Lily: Well, there were some people that did not even believe in, or like Jesus, but then said they saw Him.

Dad: Like who? Who didn’t really like Jesus, but then said they saw Him alive?

Lily: One person is Paul, and another one is James.

Dad: So why, or how, is that important for showing that Jesus was real, or that He was alive again?

Lily: Because, Jesus’ disciples said He was alive, and why would the bad people [Paul and James] say He was alive too?

Dad: But why is that important that Paul and James said the same thing that the disciples said? Couldn’t Paul and James just lie?

Lily: Because if it was a lie, then people would beat them up and kill them, but why would they just get beat up and killed if they just lied about it? Who’d die for a lie?

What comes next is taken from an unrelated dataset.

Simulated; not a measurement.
{"formula": "Cu2O", "space_group": "Pn-3m", "property": "a dopant's or impurity's charge states, levels and formation energy", "of": {"defect": "Ca on Cu's site"}, "series": ["Guests on Cu's site in Cu2O (Pn-3m)", "Ca on Cu's site in different crystals"], "results": {"r²SCAN": {"method": {"name": "r²SCAN supercell at one k-point, searched from several starting structures in PBEsol, corrected for its size, and set against HSE06's band edges, with the energies of the states that are stable or nearly so from a larger supercell of 120 atoms", "program": "VASP 6.6.1 for the supercells and the alignment of the band edges, and our DFT code for the host's permittivities, gap in HSE06 and competing phases, with our own scripts for the search, the relaxations and the size correction", "known_error": "As it's run here, 16 levels of single donors were 0.12 eV from measured ones on average, or 39% of their mean depth. It gave no value for 4 more, which may be the harder ones. The tests of the method as it's run here weren't blind: the calculation, and our rules for which values count, were refined after results on those cases had been seen, though nothing was fitted to them. With earlier builds and no larger supercell, a blind test missed our pass mark on 20 donors, whose depths were 0.15 eV from measured ones on average (75% of the mean depth). Formation energies were checked only for 8 interstitial 3d metals in Si, and were 0.43 eV (16%) from measured ones on average, and mostly too low.", "formation_energies": "They are VASP's, all raised by 0.06 eV, which is our DFT code's difference from it on single points at a charge of +1, each with its own elements. That is because VASP's PAW files here are lighter."}, "values": {"host_band_gap_in_HSE06_eV": 2.03, "stable_charges": [1, 0], "further_charges_may_be_stable": true, "transition_levels": [{"charges": "+1/0", "rests_on": "a hydrogen-like model with r²SCAN's band mass", "above_valence_band_eV": 1.88, "below_conduction_band_eV": 0.15, "kind": "shallow donor"}], "formation_energy_with_fermi_level_at_valence_band_top_eV": {"+1": 0.9, "0": 2.78}, "formation_energy_with_fermi_level_in_mid_gap_eV": 1.91, "growth_for_these_energies": {"favours_the_defect": "most", "chemical_potentials_from_elements_at_0_K_eV": {"Ca": -4.92, "Cu": 0.0}, "in_equilibrium_with": ["the phases into which the crystal would decompose, in its place", "solid CuO from the Materials Project", "solid CaCu₃O₄ from the Materials Project"]}}, "bader_charges":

Dad: Ok. Iet’s move on to GCSFK

Dad: What do you think is the most important idea in GCSFK?

Lily: Grandma Miri started to believe in God when they {cadets} were doing their mystery.

Dad: What about the book? What was it about?

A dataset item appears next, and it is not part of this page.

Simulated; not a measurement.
{"formula": "Cd4OS3", "space_group": "Pmn2_1", "property": "refractive index and optical absorption", "method": {"name": "r²SCAN by independent particles, moved to HSE06's gap, without excitons, local fields, phonons or spin–orbit coupling", "program": "dft", "known_error": "In our tests on 54 crystals with direct gaps over 1.2 eV, it missed the refractive index measured below the gap by 3% on average, while Abbe numbers were about a quarter too high, and absorption near the edge was often only half the measured."}, "notes": ["The onsets share the error of HSE06's gap. In our tests on 150 semiconductors to which it gave 1 to 4 eV, HSE06 missed the measured gap by 0.3 eV on average, and was up to about 1 eV too narrow in ionic ones.", "The remaining notes are on the crystal's structure and ground state.", "The gap of an oxide of Zn, Cd, In or tetravalent Sn in r²SCAN is often half the real one."], "structure": {"cell": {"a": 8.03, "b": 6.96, "c": 6.507}, "sites": [["Cd", "2a", 0, 0.1262, 0], ["Cd", "2a", 0, 0.8214, 0.4485], ["Cd", "4b", 0.2285, 0.6793, 0.0023], ["O", "2a", 0, 0.8263, 0.1096], ["S", "2a", 0, 0.1543, 0.6091], ["S", "4b", 0.2465, 0.3294, 0.1117]], "relaxed_in": "r²SCAN", "starting_structure": "a calculated one from the Alexandria database"}, "values": {"refractive_index_at_long_wavelengths": 2.29, "electronic_permittivity": 5.25, "refractive_index_at_589_nm": 2.52, "refractive_index_at_589_nm_by_polarisation": {"along a": 2.48, "along b": 2.52, "along c": 2.57}, "birefringence_at_long_wavelengths": 0.024, "birefringence_at_589_nm": 0.094, "abbe_number": null, "onset_of_direct_absorption_at_1_per_μm_eV": 1.83, "onset_above_band_gap_eV": 0.06, "onset_of_direct_absorption_at_10_per_μm_eV": 3.07, "direct_absorption_at_589_nm_per_μm": 4.8, "efficiency_of_an_ideal_solar_cell_0.5_μm_thick_by_direct_absorption_percent": 25.7}, "ground_state": {"method": "r²SCAN", "program": "dft", "energy_above_hull_meV_per_atom": 37, "magnetic_order": "none"}, "notes_on_the_results": {"notes": ["Every transition is moved up by 0.63 eV, which makes the least direct gap 1.77 eV, as in HSE06. That is also its band gap.", "The transition across r²SCAN's least direct gap, at Γ, is allowed: its Kane energy 2|p|²/m is 2.15 eV, as a mean over polarisations (6.5 along a, 0.00 along b and 0.00 along c). Another strong transition lies only 0.08 eV higher, and isn't counted.", "Some polarisation reaches 1 per μm at 1.78 eV, and at 1.89 eV all of them do, a spread of 0.10 eV. By axis, it is first reached at 1.78 eV along a, 1.84 eV along b and 1.89 eV along c.", "Up to 9 eV, the mean ε₂, smoothed, has peaks of 5.5 at 5.5 eV and 6.9 at 7.8 eV.", "Light of 589 nm lies above the direct gap, so the index there is the real part of a complex one, which we haven't tested and which can change fast with the wavelength. The mean index doesn't rise from 656 nm to 486, where it is 2.58 and 2.45, so it has no Abbe number.", "Sunlight (AM1.5G) offers 20.5 mA/cm² above the band gap of 1.77 eV, of which a film 500 nm thick on a mirror, with no reflection at its front, absorbs 19.0. With only the radiative loss of a perfect absorber with that gap, a film's efficiency would be 25.7%."]}, "run_times": {"this_property": ["HSE06 single point with band energies (16 atoms, 54 k-points, bands at 3 k-points): 68 s on 16 vCPUs (AMD EPYC).", "r²SCAN single point with independent-particle optics, 2 runs (16 atoms, 48 k-points): 34 s (1 k-point for the optics, 24 empty bands) and 12 min (68 empty bands) on 4 vCPUs (Intel Xeon).", "Together these used 70 vCPU-minutes."]}}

Lily: It’s about a shoebox mystery, and about reasons to think that God is real.

Dad: Like what reasons?

Lily: Like the universe could not just pop into existence, so God would have to make it.

Dad: Was that your favorite reason? Or was there another reason that was your favorite?

Lily: Yes, that’s my favorite.

Dad: Ok, why was that your favorite?

Lily: I am not sure.

Dad: Is it because that you think it makes more sense that if something begins, then something, or someone had to make it begin?

Lily: Well, it makes more sense than any other reason. Or maybe because that is the only one I can really think about.

Dad: Ok.

Dad: Did you enjoy the mysteries that went along with each of the stories?

Lily: I liked the kid mysteries because I’m a kid, and that was interesting to me.

Dad: So you thought the mysteries about the skateboard and the shoebox were “fun enough” to read about? You wanted to know what happened?

Lily: Yes.

Seeds. A “Stone in the Shoe”…

This was a tough evaluation. As can be seen above, she was a tough nut to crack – but that does not mean that the wheels where not spinning.  Lily asks very deep, penetrating questions regarding the nature of God, the Trinity, the plausibility of the life of Jesus, and other parental curve balls. Therefore, it was my supposition that she was prime for Wallace’s fine introductory, but substantial, book(s) regarding the rock-bottom fundamentals of the Christian faith. But even as her father, it can be quite difficult for even me to read her at times, even while reading the book(s).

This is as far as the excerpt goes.